The third week of my code contribution was targetted at expanding my auto_order function(created during the first week) to support computing seasonality order and intercepts. This included developing the code to check for all the different possibilities of AR, MA parameters along with the seasonal parameters which would provide the least AIC for a particular input time-series.

The fourth week was focussed on building an auto_transformation module which would help in automatically transforming the time-series into a stationary time-series. Since statsmodels already includes the Box-Cox transformation functionality, my focus was to create a module which would predict the parameters for this transformation. The book by Draper and Smith – “Applied Regression Analysis” provided some useful techniques to do that. The parameters(lambda) for the Box-Cox transformation was predicted by checking the value of lambda that maximizes the likelihood of linear regression.

The functions a module that I have developed are now to be tested with real-life examples against other modules and package(like the forecast package in R).

 

Two weeks into Google summer of code

As I have now completed two full weeks as a Google summer of code student, things have got so much better now. I have learned quite a lot about open source communities and how good software is written. Most importantly I have learned a lot about the Python programming language.

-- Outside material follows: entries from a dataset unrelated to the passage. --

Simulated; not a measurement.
{"material": "amorphous Ta₅₉Y₂₂La₁₉ oxide", "nominal_atomic_percent": {"La": 6.15, "O": 67.64, "Ta": 19.09, "Y": 7.12}, "how_its_cells_were_made": "The learned potential PET-MAD-S 1.6 cooled 6 melts of about 99 atoms (starting temperature 3900 to 4400 K) at 86 to 98 K/ps, with its pressure corrected to DFT's, to 45% of their starting temperature, and then to 300 K in a few ps. VASP, in r²SCAN+rVV10 without spin, then relaxed each glass's atoms and volume at 0 K. Springs kept the hot anions from pairing. So fast a quench leaves more disorder than a real glass has, and the composition may really crystallise or unmix.", "cell": "Number 1 of 6. One cell's values scatter about the glass's.", "atoms_in_the_cell": {"La": 6, "O": 67, "Ta": 19, "Y": 7}, "structure": {"method": "A learned potential's quench, last relaxed in r²SCAN+rVV10 by our DFT code.", "cubic_cell_side_angstrom": 11.21, "positions_angstrom": {"La": [[9.68, 6.2, 2.54], [7.37, 8.82, 0.97], [5.99, 8.84, 5.31], [7.78, 5.06, 9.7], [2.71, 10.64, 2.0], [2.54, 9.43, 9.49]], "O": [[0.34, 7.02, 10.58], [7.26, 2.92, 10.95], [11.04, 1.43, 4.51], [8.75, 9.36, 10.11], [1.6, 7.36, 8.01], [3.74, 1.48, 3.31], [10.47, 8.15, 3.96], [4.51, 4.54, 3.36], [5.44, 5.05, 9.43], [7.22, 6.98, 7.44], [2.01, 6.88, 5.15], [0.93, 3.88, 4.29], [6.12, 1.27, 4.55], [10.35, 3.01, 6.61], [4.1, 7.52, 8.58], [3.76, 8.21, 11.05], [9.6, 5.18, 4.83], [1.19, 1.58, 1.94], [8.49, 4.74, 7.35], [1.33, 9.03, 0.49], [3.64, 2.84, 0.47], [0.03, 9.27, 9.22], [6.5, 9.59, 8.26], [4.69, 10.45, 4.04], [5.45, 2.01, 9.03], [5.21, 7.41, 3.7], [9.89, 10.53, 5.73], [2.45, 0.29, 5.63], [4.89, 6.19, 1.02], [5.06, 11.0, 1.33], [8.1, 1.02, 7.97], [6.59, 7.43, 10.22], [6.83, 1.71, 1.93], [8.29, 7.8, 5.11], [3.96, 5.48, 6.73], [9.67, 3.37, 2.84], [7.09, 0.34, 10.26], [10.35, 1.0, 9.68], [4.11, 2.69, 5.78], [2.74, 8.4, 2.73], [9.39, 1.84, 0.63], [7.38, 6.87, 2.15], [0.15, 4.9, 8.67], [9.02, 3.09, 9.01], [2.98, 5.65, 10.36], [0.64, 2.92, 10.71], [0.48, 0.62, 7.23], [3.96, 8.55, 6.22], [1.74, 0.27, 10.85], [10.3, 6.98, 6.82], [0.76, 6.81, 2.61], [10.55, 10.67, 0.71], [1.09, 10.18, 3.69], [1.83, 4.66, 1.27], [0.72, 9.08, 5.88], [5.12, 0.13, 6.74], [8.9, 9.03, 7.4], [6.77, 5.54, 4.99], [7.25, 10.06, 3.04], [6.49, 3.23, 6.92], [8.35, 2.73, 5.13], [8.81, 4.77, 0.68], [9.56, 8.05, 1.06], [2.53, 3.25, 8.92], [4.43, 10.89, 9.59], [9.23, 6.9, 9.25], [7.02, 4.28, 2.67]], "Ta": [[6.05, 0.23, 2.94], [10.73, 8.96, 11.09], [2.36, 3.86, 10.81], [8.51, 1.62, 10.12], [1.29, 8.12, 3.9], [0.55, 11.15, 5.36], [10.02, 8.57, 5.76], [4.13, 0.91, 5.18], [5.81, 0.19, 8.5], [7.78, 8.28, 8.76], [8.31, 2.79, 7.01], [10.45, 3.3, 4.66], [5.71, 5.97, 2.69], [11.12, 6.67, 8.73], [8.24, 6.03, 5.96], [0.28, 1.15, 0.4], [3.05, 7.05, 6.76], [4.69, 6.72, 10.14], [8.22, 3.26, 1.61]], "Y": [[0.38, 2.67, 8.44], [10.0, 10.75, 8.09], [4.46, 3.68, 7.86], [6.06, 3.46, 4.67], [2.2, 6.95, 0.98], [5.39, 1.6, 0.03], [2.61, 3.39, 2.92]]}}, "density": {"method": "The volume that VASP's r²SCAN+rVV10 gave after the learned potential's quench.", "known_error": "It was 4% from the measured density (root mean square) in 45 oxide glasses and dense films.", "g_per_cm3": 7.03}, "thermal_conductivity": {"method": "Calculated by the harmonic theory of Allen and Feldman, in r²SCAN+rVV10 without spin, by our plane-wave PAW DFT code. That relaxed the cell's atoms again at its volume, to 0.003 eV/Å, and found its force constants by perturbation theory, at 500 eV and Γ. They were interpolated to 4×4×4 wavevectors, with the long-ranged forces of the Born charges. A mode's diffusivity sums its couplings to the others by the heat flux, and we gave that sum's delta function a Gaussian's standard deviation of 1.1 meV, which is four spacings of the lower half of the modes. The modes have Bose–Einstein statistics, and the structure is frozen at every temperature. Anharmonicity, the long free paths of sound waves, any electrons' heat and a film's interfaces are left out.", "known_error": "It usually reads low, and it failed its check on films. For about 55 bulk oxide glasses at room temperature, it gave a median 0.8 of the measured value, and 0.65 to 1.1 for eight in ten. About a quarter of those were measured as diffusivities, which we multiplied by our own heat capacities. For 19 oxide and nitride films the median was 0.8 too, but that range was 0.5 to 1.6, and it predicted the changes between one laboratory's films no better than assuming none. In–Zn and In–Ga–Zn oxides read 0.45 to 0.75, and no oxide of Hf or Zr could be checked. Other temperatures are nearly unchecked, and the cold values can be much lower still, as Si₃N₄'s was at 100 K.", "cautions": ["Some of these results are doubtful; see the notes after them."], "at_300_k_w_per_m_k": 0.679, "along_x_y_and_z_at_300_k_w_per_m_k": [0.665, 0.678, 0.693], "by_temperature_w_per_m_k": {"100 K": 0.361, "150 K": 0.481, "200 K": 0.568, "250 K": 0.632, "300 K": 0.679, "400 K": 0.738, "500 K": 0.772, "600 K": 0.792}, "notes_on_the_results": {"cautions": ["In this cell, some interpolated modes away from Γ are imaginary, and are left out."]}}, "dielectric_response": {"method": "Perturbation theory in r²SCAN+rVV10 by our DFT code, on a shifted 2×2×2 mesh, with the ions' part from the harmonic modes at Γ. One soft mode can dominate that part in a cell.", "known_error": "These weren't themselves checked against measurements. In 356 oxide cells both constants were a median 2% above those of a method in VASP, whose static constant erred by about 25% against measured oxides. That one was 1.6 to 1.8 times too high for five of nine films with much La or Zr, and only 0.4 to 0.6 of the four highest measured constants, those of Nb₂O₅, SrTa₂O₆, LaLuO₃ and a bismuth borate.", "electronic_dielectric_constant": 4.1, "static_dielectric_constant": 19.0, "mean_born_charges_e": {"La": 4.32, "O": -2.45, "Ta": 5.78, "Y": 4.01}}, "run_times": ["r²SCAN+rVV10 relaxation, perturbation theory with a field and Allen–Feldman sums in our DFT code (99 atoms): 724 s on 16 vCPUs (AMD EPYC)."]}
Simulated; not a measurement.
{"formula": "LiHSeO3", "space_group": "P2_12_12_1", "property": "relaxed structure and formation energy", "method": {"name": "r²SCAN", "program": "dft", "known_error": "On oxides and halides in our tests, it missed measured formation enthalpies by 0.07 eV per atom and volumes by 1% on average. Its competing phases and elements may have used any of our builds. Put on one zero, their energies agreed within 0.13 meV per atom in nine of ten, but about one magnetic run in fifty ended in another state."}, "notes": ["A learned potential took the relaxation's first steps, and DFT finished it. No distortion of lower symmetry was looked for, except any that an order of spins or orbitals brings, so the crystal may be unstable against one.", "The hull is built from a list of measured and predicted phases of these elements, in the same method. Most of those were relaxed by a learned potential and then loosely by DFT, which in a few left the potential's cell as it was.", "A label such as O1 counts that element's sites, in the structure's order.", "The formation energy is relative to bcc Li, H₂ molecules, trigonal Se and O₂ molecules.", "Our list of phases has no other structure of this formula, so none was compared.", "The gap in r²SCAN is typically 20 to 30% too narrow, by our tests."], "structure": {"cell": {"a": 5.058, "b": 5.223, "c": 11.191}, "sites": [["Li", "4a", 0.0067, 0.0666, 0.1671], ["H", "4a", 0.0174, 0.0626, 0.5803], ["Se", "4a", 0.1182, 0.4845, 0.6027], ["O", "4a", 0.1424, 0.4135, 0.1929], ["O", "4a", 0.1808, 0.1437, 0.6155], ["O", "4a", 0.2366, 0.5422, 0.4658]], "relaxed_in": "r²SCAN", "before_relaxation": {"source": "a calculated one from the Materials Project", "space_group": "P2_12_12_1", "cell": {"a": 5.155, "b": 5.371, "c": 11.393}, "sites": [["Li", "4a", 0.0061, 0.0618, 0.168], ["H", "4a", 0.0187, 0.0713, 0.5838], ["Se", "4a", 0.1259, 0.4872, 0.6001], ["O", "4a", 0.1396, 0.4073, 0.191], ["O", "4a", 0.1819, 0.1503, 0.6192], ["O", "4a", 0.2468, 0.5346, 0.4629]]}}, "values": {"formation_energy_eV_per_atom": -1.309, "energy_above_hull_meV_per_atom": 0, "cohesive_energy_eV_per_atom": 3.8, "band_gap_eV": 4.87, "gap_is_direct": false, "least_direct_gap_eV": 5.13, "density_g_per_cm3": 3.03, "volume_Å3_per_atom": 12.32, "magnetic_order": "none", "dimensions_of_bonding": 3, "is_polar": false, "nearest_neighbours_Å": {"H–O": 1.01, "Se–O": 1.66, "Li–O": 1.91}, "neighbours": {"Li": "4 O at 1.91 to 2.01 Å [LiO₄ tetrahedron, angles 104 to 114°]", "H": "1 O at 1.01 Å, facing 1 O at 1.61 Å (O–H···O 173°)", "Se": "3 O (1 at 1.66, 1 at 1.67 and 1 at 1.81 Å) [SeO₃ trigonal pyramid]", "O1": "1 Se at 1.66 Å and 2 Li at 1.91 and 1.96 Å", "O2": "1 H at 1.01 Å, 1 Se at 1.81 Å and 1 Li at 2.01 Å", "O3": "1 H at 1.61 Å (bonded to another atom), 1 Se at 1.67 Å and 1 Li at 1.93 Å"}, "shortest_distances_of_other_pairs_Å": {"Li–Li": 3.2}, "lowest_mixture_of_other_formulas": [{"formula": "Li(H2SeO3)(HSeO3)", "space_group": "Pc", "share_of_atoms": 0.667, "formation_energy_eV_per_atom": -1.099, "structure_is_from": "the Materials Project"}, {"formula": "Li2SeO3", "space_group": "C2/c", "share_of_atoms": 0.333, "formation_energy_eV_per_atom": -1.698, "structure_is_by_analogy": true}], "energy_above_that_mixture_meV_per_atom": -11}, "measured": ["Measured on LiHSeO3 (phase not stated): formation enthalpy -1.4127 eV/atom (single crystal, 298.15 K, solution calorimetry).", "Measured on LiHSeO3 (phase not stated): formation enthalpy -817.85 kJ/mol (single crystal, 298.15 K, solution calorimetry).", "Measured on LiHSeO3 (phase not stated): formation enthalpy -817.85 kJ/mol, or -1.4127 eV/atom (single crystal, 298.15 K, solution calorimetry)."], "notes_on_the_results": {"notes": ["Through its 4 O, Li shares corners with 2 Li (Li–O–Li 112°) and 4 Se. Through its 3 O, Se shares corners with 4 Li.", "No moments survive from a start with parallel spins.", "The band gap is indirect, from the zone-boundary point k = (0.5, 0, 0) to a point near k = (0.01, 0.45, 0). The least direct gap lies at the zone-boundary point k = (0.5, 0.5, 0). Here k is in the reciprocal axes of the conventional cell."]}, "run_times": {"relaxation_and_ground_state": ["The learned potential PET-MAD, first guess at the structure, which DFT may not use (24 atoms): 16 s on 4 vCPUs (AMD EPYC).", "r²SCAN single point (24 atoms, 32 k-points, spin-polarised): 19 s on 4 vCPUs (AMD EPYC).", "r²SCAN single point (24 atoms, 144 k-points): 14 s on 16 vCPUs (AMD EPYC).", "r²SCAN relaxation (24 atoms, 32 k-points, 8 steps): 18 s on 16 vCPUs (AMD EPYC).", "r²SCAN single point with band energies, 2 runs (24 atoms, 32 k-points): 11 s (bands at 31 k-points) and 13 s (bands at 72 k-points) on 16 vCPUs (AMD EPYC).", "r²SCAN single point with band energies (24 atoms, 32 k-points, bands at 17 k-points): 22 s on 4 vCPUs (AMD EPYC).", "Together these used 19 vCPU-minutes."]}}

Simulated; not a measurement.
{"series": "The ions of MoF₂₋ₙ(OH)ₙ, in the gas", "what_changes": "the number of F ligands that OH replaces, n", "about": "These values are gathered from the members' own records, and the series may have further members that aren't given here. A pair of members is compared in the methods that have both. The methods disagree on it if two put it in opposite orders, each by more than any stated margin, and it's otherwise too close to tell if one is within that margin. Signs are counted likewise. A percentage is null where the mean size is within the margin. Agreement between methods doesn't show that they're right.", "quantities": [{"quantity": "the vertical ionisation energy, in eV", "methods_and_checks": ["Single points in PySCF, in a triple-zeta basis with diffuse functions (quadruple zeta for CCSD(T)), on ωB97X-D3(BJ) structures, with a shared spin–orbit shift and, unless the value is vertical, zero-point energy. A member may never have been made. The check that follows covers only the members that are marked as within it. On 24 measured vertical ionisation energies of transition metals' compounds (d⁰ and d¹⁰ halides and oxides, metallocenes and two carbonyls), ωB97M-V is off by a mean of 0.22 eV (2.3%), which passes the limit of 5% that was set beforehand, as do its trends."], "members": [{"member": "MoF2", "ωB97M-V": 8.83, "PBE0-D3(BJ)": 8.97, "r²SCAN-D4": 9.04, "B2GP-PLYP-D3(BJ)": 8.9, "CCSD(T)": 8.99}, {"member": "MoF(OH)", "ωB97M-V": 8.25, "PBE0-D3(BJ)": 8.36, "r²SCAN-D4": 8.34, "B2GP-PLYP-D3(BJ)": 8.3, "CCSD(T)": 8.39}, {"member": "Mo(OH)2", "ωB97M-V": 7.82, "PBE0-D3(BJ)": 7.92, "r²SCAN-D4": 7.99, "B2GP-PLYP-D3(BJ)": 7.87, "CCSD(T)": 7.98}], "agreement": {"margin": 0.05, "all methods": {"on_each_member's_sign": {"agree": 3, "disagree": 0}, "on_each_pair's_order": {"agree": 3, "disagree": 0}}, "PBE0-D3(BJ) against ωB97M-V": {"on_each_member's_sign": {"agree": 3, "disagree": 0}, "on_each_pair's_order": {"agree": 3, "disagree": 0}, "mean_difference": 0.117, "mean_absolute_difference_as_percent_of_the_mean_size": 1.4, "mean_absolute_difference_in_changes_between_members_as_percent_of_their_mean_size": 4.0}, "r²SCAN-D4 against ωB97M-V": {"on_each_member's_sign": {"agree": 3, "disagree": 0}, "on_each_pair's_order": {"agree": 3, "disagree": 0}, "mean_difference": 0.157, "mean_absolute_difference_as_percent_of_the_mean_size": 1.9, "mean_absolute_difference_in_changes_between_members_as_percent_of_their_mean_size": 11.9}, "B2GP-PLYP-D3(BJ) against ωB97M-V": {"on_each_member's_sign": {"agree": 3, "disagree": 0}, "on_each_pair's_order": {"agree": 3, "disagree": 0}, "mean_difference": 0.0567, "mean_absolute_difference_as_percent_of_the_mean_size": 0.7, "mean_absolute_difference_in_changes_between_members_as_percent_of_their_mean_size": 2.0}, "CCSD(T) against ωB97M-V": {"on_each_member's_sign": {"agree": 3, "disagree": 0}, "on_each_pair's_order": {"agree": 3, "disagree": 0}, "mean_difference": 0.153, "mean_absolute_difference_as_percent_of_the_mean_size": 1.8, "mean_absolute_difference_in_changes_between_members_as_percent_of_their_mean_size": 2.0}}}, {"quantity": "the adiabatic ionisation energy, in eV", "methods_and_checks": ["Single points in PySCF, in a triple-zeta basis with diffuse functions (quadruple zeta for CCSD(T)), on ωB97X-D3(BJ) structures, with a shared spin–orbit shift and, unless the value is vertical, zero-point energy. A member may never have been made. The check that follows covers only the members that are marked as within it. On 23 measured adiabatic ionisation energies of transition metals' compounds (small oxides, carbonyls, Cp compounds and three monofluorides), ωB97M-V is off by a mean of 0.22 eV (2.9%), which passes the limit of 5% that was set beforehand, as do its trends."], "members": [{"member": "MoF2", "ωB97M-V": 8.67, "PBE0-D3(BJ)": 8.78, "r²SCAN-D4": 8.89, "B2GP-PLYP-D3(BJ)": 8.75, "CCSD(T)": 8.84}, {"member": "MoF(OH)", "ωB97M-V": 7.86, "PBE0-D3(BJ)": 7.9, "r²SCAN-D4": 7.82, "B2GP-PLYP-D3(BJ)": 7.8, "CCSD(T)": 7.84}, {"member": "Mo(OH)2", "ωB97M-V": 7.06, "PBE0-D3(BJ)": 7.08, "r²SCAN-D4": 7.02, "B2GP-PLYP-D3(BJ)": 6.96, "CCSD(T)": 7.02}], "agreement": {"margin": 0.05, "all methods": {"on_each_member's_sign": {"agree": 3, "disagree": 0}, "on_each_pair's_order": {"agree": 3, "disagree": 0}}, "PBE0-D3(BJ) against ωB97M-V": {"on_each_member's_sign": {"agree": 3, "disagree": 0}, "on_each_pair's_order": {"agree": 3, "disagree": 0}, "mean_difference": 0.0567, "mean_absolute_difference_as_percent_of_the_mean_size": 0.7, "mean_absolute_difference_in_changes_between_members_as_percent_of_their_mean_size": 5.6}, "r²SCAN-D4 against ωB97M-V": {"on_each_member's_sign": {"agree": 3, "disagree": 0}, "on_each_pair's_order": {"agree": 3, "disagree": 0}, "mean_difference": 0.0467, "mean_absolute_difference_as_percent_of_the_mean_size": 1.3, "mean_absolute_difference_in_changes_between_members_as_percent_of_their_mean_size": 16.1}, "B2GP-PLYP-D3(BJ) against ωB97M-V": {"on_each_member's_sign": {"agree": 3, "disagree": 0}, "on_each_pair's_order": {"agree": 3, "disagree": 0}, "mean_difference": -0.0267, "mean_absolute_difference_as_percent_of_the_mean_size": 1.0, "mean_absolute_difference_in_changes_between_members_as_percent_of_their_mean_size": 11.2}, "CCSD(T) against ωB97M-V": {"on_each_member's_sign": {"agree": 3, "disagree": 0}, "on_each_pair's_order": {"agree": 3, "disagree": 0}, "mean_difference": 0.0367, "mean_absolute_difference_as_percent_of_the_mean_size": 1.0, "mean_absolute_difference_in_changes_between_members_as_percent_of_their_mean_size": 13.0}}}, {"quantity": "the adiabatic electron affinity, in eV", "methods_and_checks": ["Single points in PySCF, in a triple-zeta basis with diffuse functions (quadruple zeta for CCSD(T)), on ωB97X-D3(BJ) structures, with a shared spin–orbit shift and, unless the value is vertical, zero-point energy. A member may never have been made. On 35 measured adiabatic electron affinities of transition metals' compounds (mostly oxides and carbonyls, with only two halides), ωB97M-V is off by a mean of 0.21 eV (9.9%), which passes the limit of 12% that was set beforehand, as do its trends. That is provisional, since 1 more, among the largest, hadn't ended."], "members": [{"member": "MoF2", "note": "The quartet of MoF2⁻ lies too close to its sextet to be sure of its spin.", "ωB97M-V": 1.29, "PBE0-D3(BJ)": 1.39, "r²SCAN-D4": 1.34, "B2GP-PLYP-D3(BJ)": 1.36, "CCSD(T)": 1.43}, {"member": "MoF(OH)", "note": "The methods disagree on the spin of MoF(OH)⁻: the quartet is lower in ωB97M-V, by up to 0.15 eV. The relaxed MoF(OH)⁻ is taken as the sextet in every method.", "ωB97M-V": 0.87, "PBE0-D3(BJ)": 0.95, "r²SCAN-D4": 0.9, "B2GP-PLYP-D3(BJ)": 0.93, "CCSD(T)": 1.0}, {"member": "Mo(OH)2", "note": "In the reference determinant of B2GP-PLYP-D3(BJ), Mo(OH)2⁻ is a mixture of spins (⟨S²⟩ is 4.06, against 3.75 for a pure quartet), which makes B2GP-PLYP-D3(BJ) less sure.", "ωB97M-V": 0.84, "PBE0-D3(BJ)": 0.59, "r²SCAN-D4": 0.52, "B2GP-PLYP-D3(BJ)": 0.72, "CCSD(T)": 0.87}], "agreement": {"margin": 0.05, "all methods": {"on_each_member's_sign": {"agree": 3, "disagree": 0}, "on_each_pair's_order": {"agree": 2, "disagree": 0, "too_close_to_tell": 1}}, "PBE0-D3(BJ) against ωB97M-V": {"on_each_member's_sign": {"agree": 3, "disagree": 0}, "on_each_pair's_order": {"agree": 2, "disagree": 0, "too_close_to_tell": 1}, "mean_difference": -0.0233, "mean_absolute_difference_as_percent_of_the_mean_size": 14.3, "mean_absolute_difference_in_changes_between_members_as_percent_of_their_mean_size": 77.8}, "r²SCAN-D4 against ωB97M-V": {"on_each_member's_sign": {"agree": 3, "disagree": 0}, "on_each_pair's_order": {"agree": 2, "disagree": 0, "too_close_to_tell": 1}, "mean_difference": -0.08, "mean_absolute_difference_as_percent_of_the_mean_size": 13.3, "mean_absolute_difference_in_changes_between_members_as_percent_of_their_mean_size": 82.2}, "B2GP-PLYP-D3(BJ) against ωB97M-V": {"on_each_member's_sign": {"agree": 3, "disagree": 0}, "on_each_pair's_order": {"agree": 2, "disagree": 0, "too_close_to_tell": 1}, "mean_difference": 0.00333, "mean_absolute_difference_as_percent_of_the_mean_size": 8.3, "mean_absolute_difference_in_changes_between_members_as_percent_of_their_mean_size": 42.2}, "CCSD(T) against ωB97M-V": {"on_each_member's_sign": {"agree": 3, "disagree": 0}, "on_each_pair's_order": {"agree": 2, "disagree": 0, "too_close_to_tell": 1}, "mean_difference": 0.1, "mean_absolute_difference_as_percent_of_the_mean_size": 10.0, "mean_absolute_difference_in_changes_between_members_as_percent_of_their_mean_size": 24.4}}}, {"quantity": "the peak of the total cross section for ionisation by electrons, in Å²", "methods_and_checks": ["The binary-encounter-Bethe (BEB) model, on Hartree–Fock orbitals from PySCF, with core potentials beyond Ne. On 1 measured peak cross section of a transition metal's compound, BEB is off by 0.30 Å² (2.0%), but that is too few to judge."], "members": [{"member": "MoF2", "BEB": 6.38}, {"member": "MoF(OH)", "BEB": 7.41}, {"member": "Mo(OH)2", "BEB": 8.54}]}, {"quantity": "the mean static electronic polarisability, in Å³", "methods_and_checks": ["ωB97M-V without its VV10 term, in PySCF, with all electrons in x2c-TZVPPall and diffuse functions. The polarisability is the electronic part alone, from the dipole in small static fields. The check that follows covers only the members that are marked as within it. On 16 measured polarisabilities (of hydrides, halides, three metallocenes and OsO4), ωB97M-V is off by a mean of 0.31 Å³ (3.6%), which passes the limit of 6% that was set beforehand, as do its trends."], "members": [{"member": "MoF2", "ωB97M-V": 6.54}, {"member": "MoF(OH)", "ωB97M-V": 7.54}, {"member": "Mo(OH)2", "ωB97M-V": 8.55}]}]}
0.5409], ["Ga", 0.333, 0.4997, 0.5385], ["Ga", 0.4998, 0.8335, 0.5392], ["Ga", 0.4985, 0.3328, 0.5387], ["Ga", 0.6661, 0.6663, 0.5386], ["Ga", 0.8341, 0.0012, 0.5393], ["Ga", 0.6664, 0.1663, 0.5397], ["Ga", 0.8312, 0.4984, 0.5398], ["Ga", 0.0004, 0.8338, 0.5391], ["Ga", 0.0015, 0.3331, 0.5389], ["N", 0.0, 0.5, 0.5257], ["N", 0.1667, 0.8333, 0.5257], ["N", 0.0, 0.0, 0.5257], ["N", 0.1667, 0.3333, 0.5257], ["N", 0.3333, 0.6667, 0.5257], ["N", 0.3333, 0.1667, 0.5257], ["N", 0.5, 0.5, 0.5257], ["N", 0.6667, 0.8333, 0.5257], ["N", 0.5, 0.0, 0.5257], ["N", 0.6667, 0.3333, 0.5257], ["N", 0.8333, 0.6667, 0.5257], ["N", 0.8333, 0.1667, 0.5257], ["Ga", 0.0, 0.5, 0.4842], ["Ga", 0.1667, 0.8333, 0.4842], ["Ga", 0.0, 0.0, 0.4842], ["Ga", 0.1667, 0.3333, 0.4842], ["Ga", 0.3333, 0.6667, 0.4842], ["Ga", 0.3333, 0.1667, 0.4842], ["Ga", 0.5, 0.5, 0.4842], ["Ga", 0.6667, 0.8333, 0.4842], ["Ga", 0.5, 0.0, 0.4842], ["Ga", 0.6667, 0.3333, 0.4842], ["Ga", 0.8333, 0.6667, 0.4842], ["Ga", 0.8333, 0.1667, 0.4842], ["N", 0.1667, 0.6667, 0.4707], ["N", 0.3333, 1.0, 0.4707], ["N", 0.1667, 0.1667, 0.4707], ["N", 0.3333, 0.5, 0.4707], ["N", 0.5, 0.8333, 0.4707], ["N", 0.5, 0.3333, 0.4707], ["N", 0.6667, 0.6667, 0.4707], ["N", 0.8333, 1.0, 0.4707], ["N", 0.6667, 0.1667, 0.4707], ["N", 0.8333, 0.5, 0.4707], ["N", 0.0, 0.8333, 0.4707], ["N", 1.0, 0.3333, 0.4707], ["Ga", 0.1667, 0.6667, 0.4292], ["Ga", 0.3333, 1.0, 0.4292], ["Ga", 0.1667, 0.1667, 0.4292], ["Ga", 0.3333, 0.5, 0.4292], ["Ga", 0.5, 0.8333, 0.4292], ["Ga", 0.5, 0.3333, 0.4292], ["Ga", 0.6667, 0.6667, 0.4292], ["Ga", 0.8333, 1.0, 0.4292], ["Ga", 0.6667, 0.1667, 0.4292], ["Ga", 0.8333, 0.5, 0.4292], ["Ga", 0.0, 0.8333, 0.4292],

As I have mentioned in my previous blogs that my project is based on building up an Automatic Forecasting module for the Statsmodels package which would help in automatically setting up time series models. I have been able to successfully meet my targets for the same. During the first week, my objective was to complete a simple module that would take a given range of parameter for SARIMAX models and would select the best combinations of parameters (p, q, i.e., Autoregressive and moving average parameters respectively) based on AIC(Akaike Information criteria) values.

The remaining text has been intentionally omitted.